Time for some answers!

Cheese is made all over the world, but Dutch cheese is world famous.

It seems that the Swiss were known to make cheese already 3000 years ago, but that the Dutch were eating cheese was first mentioned by Ceasar in his book The Bello Gallico (57 B.C.). Nowadays, most cheese is made in factories, but more popular among the Dutch foodies is cheese made on the farm, preferable in a traditional way and with milk from cows that eat fresh grass. Like it should be…

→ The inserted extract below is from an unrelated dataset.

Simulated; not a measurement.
{"subject": "Segregation of S in place of Ti to the coincidence interface of C54 TiSi2(001) with bcc Ta(110)", "series": ["Guests in place of Ti at the coincidence interface of C54 TiSi2(001) with bcc Ta(110), in which the guest changes", "S in place of Ti at the interfaces of TiSi2 (C54), in which the other material or the faces that meet changes"], "method": "Plane-wave PAW r²SCAN, at a cutoff of 360 eV, with no spin–orbit coupling, zero-point energy or entropy. The periodic cell has 168 sites and one guest for every 1.18 nm² of the interface, 8.2 Å from its images. Its size is fixed, and its second interface, whose atoms are held, is 13.0 Å away across the TiSi2. The learned potential PET-MAD proposed forms at the interface from 59 starts. r²SCAN relaxed 8 of those forms, mostly the likeliest to be lowest. The perfect crystal, in a cell of 96 sites, was searched likewise. Throughout, the perfect crystal included, the guest replaces one Ti atom. It may prefer another sort of site, which isn't compared here. A guest beside a vacancy wasn't tried, and a large one may lie lower there. Nor was it tried on the sites of the Ta or inside that, where it may lie lower. Relaxations ran to 0.015 eV/Å, looser than the program's default, on 3 k-points with a Gaussian smearing of 0.25 eV. Each energy is a single point on 22 k-points, at a smearing of 0.15 eV, with a search for lower electronic states, extrapolated to no smearing. In those the program solves a few k-points and interpolates to the rest, which isn't its default, and the search's trials take a coarser mesh. The other cells' meshes are about as dense. The other methods are such single points on r²SCAN's lowest structures, scaled to their own volume of TiSi2: PBEsol (330 eV, lengths × 0.996) and RPBE (330 eV, lengths × 1.0114). Neighbours are an element's atoms up to 1.25 times as far as its nearest. A segregation energy is a form's energy less that of the guest's lowest form in the perfect crystal, so a negative one means that the interface binds it. Whether the guest would dissolve or precipitate isn't tested.", "known_errors": "In our tests on 6 cases at interfaces, twice the area moved the lowest segregation energy by 0.04 eV on average (8% of the mean size, and at most 0.11 eV), and the change in the work of separation by 0.07 eV on average (8% of the mean size, and at most 0.18 eV). Harder searches on other potentials found a form over 0.05 eV lower, in the bulk or at the interface, in none of 20 random cases, and on the faces in 4 of 20. None of those tests had a compound wire or SiO2.", "lab_check": "Too few measurements could be compared to pass or fail our segregation energies at interfaces. Against the only one, a loosely measured enthalpy at Al's interface with Al₂O₃, r²SCAN bound the guest too weakly, by 57% of the measured size.", "clean_interface": {"method": "r²SCAN", "surface_cells_of_wire_and_partner": [6, 15], "angle_between_their_shortest_lattice_vectors_deg": 10.7, "wire_strain_percent": 0, "partner_principal_strains_percent": [1.6, 0.2], "wire_thickness_A": 13.0, "partner_thickness_A": 9.3, "wire_atoms_in_a_full_layer": 18, "wire_atoms_added_at_the_interface": 0, "wires_outer_layers": [{"atoms": 18, "spacing_from_the_partners_first_layer_A": 2.25}], "pairs_across_the_interface": {"Si-Ta": {"shortest_A": 2.52, "within_3.37_A": {"pairs_per_nm2": 28.8, "mean_A": 2.77}}, "Ti-Ta": {"shortest_A": 2.63, "within_3.96_A": {"pairs_per_nm2": 22.9, "mean_A": 3.26}}}, "work_of_separation_J_m2": 3.99, "parted_face": "The faces keep the interface's own arrangement or number of atoms, so they aren't both perfect.", "work_of_adhesion_against_a_perfect_face_J_m2": 3.99, "work_of_parting_one_layer_within_the_wire_J_m2": 2.99, "found_by": "learned potentials' searches over translations and the number of the wire's formula units, with the lowest forms relaxed in r²SCAN. The orientation and termination were chosen, and the interface was kept sharp."}, "in_the_perfect_crystal": [{"form": "in place of Ti", "r²SCAN": {"site_without_the_guest": {"neighbours": "10 Si at a mean 2.67 Å and 4 Ti at a mean 3.19 Å", "Voronoi_volume_A3": 14.0}, "guest_off_that_site_A": 0.98, "guest_to_neighbours_A": {"Si": [2.15, 2.15], "Ti": [2.62, 2.62]}, "guest_Voronoi_volume_A3": 15.4, "largest_move_of_the_host_A": 0.37, "guest_Bader_charge_e": -1.48}}], "at_the_interface": [{"form": "in place of Ti, 0.7 Å from the plane (the roomiest site)", "such_places_per_nm2": 0.85, "r²SCAN": {"site_without_the_guest": {"neighbours": "6 Si at a mean 2.68 Å, 2 Ti at a mean 3.01 Å and 4 Ta at a mean 3.15 Å", "Voronoi_volume_A3": 16.0}, "guest_off_that_site_A": 0.9, "guest_to_neighbours_A": {"Ta": [2.44, 2.5, 2.51], "Si": [2.58, 3.01, 3.04, 3.04, 3.17], "Ti": [2.81]}, "guest_Voronoi_volume_A3": 16.9, "largest_move_of_the_host_A": 1.01, "guest_Bader_charge_e": -1.13, "segregation_energy_eV": -3.26}}, {"form": "in place of Ti, 0.8 Å from the plane", "such_places_per_nm2": 0.85, "r²SCAN": {"site_without_the_guest": {"neighbours": "8 Si at a mean 2.72 Å, 2 Ta at a mean 2.92 Å and 2 Ti at a mean 3.18 Å", "Voronoi_volume_A3": 15.3}, "guest_off_that_site_A": 2.4, "guest_to_neighbours_A": {"Si": [2.29], "Ta": [2.39, 2.63, 2.7], "Ti": [2.45, 2.65]}, "guest_Voronoi_volume_A3": 15.2, "largest_move_of_the_host_A": 2.12, "guest_Bader_charge_e": -1.36, "segregation_energy_eV": -3.2}}, {"form": "in place of Ti, 0.5 Å from the plane", "such_places_per_nm2": 0.85, "r²SCAN": {"site_without_the_guest": {"neighbours": "8 Si at a mean 2.70 Å, 2 Ta at a mean 2.93 Å and 2 Ti at a mean 3.17 Å", "Voronoi_volume_A3": 15.1}, "guest_off_that_site_A": 1.15, "guest_to_neighbours_A": {"Ta": [2.35, 2.58, 2.7], "Si": [2.4, 2.47], "Ti": [2.88]}, "guest_Voronoi_volume_A3": 15.9, "largest_move_of_the_host_A": 0.45, "guest_Bader_charge_e": -1.2, "segregation_energy_eV": -2.86}}, {"form": "in place of Ti, 0.7 Å from the plane", "such_places_per_nm2": 0.85, "r²SCAN": {"site_without_the_guest": {"neighbours": "7 Si at a mean 2.61 Å, 3 Ta at a mean 2.99 Å and 2 Ti at a mean 3.21 Å", "Voronoi_volume_A3": 15.1}, "guest_off_that_site_A": 1.13, "guest_to_neighbours_A": {"Si": [2.33, 2.59, 2.69], "Ta": [2.36, 2.52, 2.61], "Ti": [3.04]}, "guest_Voronoi_volume_A3": 15.8, "largest_move_of_the_host_A": 0.54, "guest_Bader_charge_e": -1.26, "segregation_energy_eV": -2.58}}, {"form": "in place of Ti, 0.8 Å from the plane", "such_places_per_nm2": 0.85, "r²SCAN": {"site_without_the_guest": {"neighbours": "7 Si at a mean 2.64 Å, 3 Ta at a mean 3.00 Å and 3 Ti at a mean 3.19 Å", "Voronoi_volume_A3": 15.2}, "guest_off_that_site_A": 1.16, "guest_to_neighbours_A": {"Si": [2.4, 2.56], "Ta": [2.49, 2.52, 2.71], "Ti": [2.73]}, "guest_Voronoi_volume_A3": 16.0, "largest_move_of_the_host_A": 1.15, "guest_Bader_charge_e": -1.25, "segregation_energy_eV": -2.45}}, {"form": "in place of Ti, 0.3 Å from the plane", "such_places_per_nm2": 0.85, "r²SCAN": {"site_without_the_guest": {"neighbours": "8 Si at a mean 2.64 Å, 4 Ta at a mean 3.11 Å and 2 Ti at a mean 3.08 Å", "Voronoi_volume_A3": 14.7}, "guest_off_that_site_A": 0.97, "guest_to_neighbours_A": {"Ta": [2.36, 2.36, 2.71, 2.71], "Si": [2.88, 2.9, 2.92, 2.93, 2.95, 2.99, 3.26, 3.33]}, "guest_Voronoi_volume_A3": 15.7, "largest_move_of_the_host_A": 0.2, "guest_Bader_charge_e": -1.14, "segregation_energy_eV": -1.99}}], "lowest_form": {"segregation_energy_eV": {"r²SCAN": -3.26, "PBEsol": -3.15, "RPBE": -2.96}, "agreement": "The methods agree on the sign. In r²SCAN, PBEsol and RPBE the interface binds the guest. They span 0.30 eV, or 9% of the largest."}, "cohesion": {"method": "The cell is parted between its two materials by 13 Å of vacuum, with a dipole correction, and relaxed. The change in the work of separation is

In the Middle Ages cheese making in the Netherlands already started to become serious business. Because of the wet soil being perfect for cows, especially the farmers in the regions North and South Holland and Friesland specialized in this craft. On the city square of Gouda in Zuid Holland you can still find the 17th century “Waag”, the official weighing station for cheese. During the Golden Century Dutch export started, and nowadays almost 7 billion euro worth of dairy products are exported around the world.

My father was born in 1904 on a cheese farm, not far away from Gouda, and even when I was young cheese was still made traditionally on this farm. The wagon wheel shape, the weight and especially the time the cheeses are ripening make a real (aged) Gouda. Although this cheese is named after the city, by now it can be produced anywhere. I love old Gouda cheese. The deep taste, the saltiness and the crumble, mmmmm. But not all cheeses are ripened in the traditional way, “Old Amsterdam” for example, is not very old at all!

How do we eat cheese in the Netherlands? On our sandwiches for lunch of course! And as a snack with our drinks, we even order small cubes of our favourite one in a bar, eaten with a spoon full of mustard. Maybe we should call it a Dutch tapa? We love cheese with and on almost everything.

Did you know there are special cheese shops in the Netherlands? And that in every Dutch kitchen drawer you can find a kaasschaaf? I don’t even know if there is an English word for it, but the Dutch use it to cut nice, even slices of their cheese and most people even bring this tool with them on holidays! We love it so much that it became an item in a museum, a pimped version of course. This most expensive one with over two hundred diamonds and worth 25.000 euros, was stolen from that museum in Amsterdam in 2015.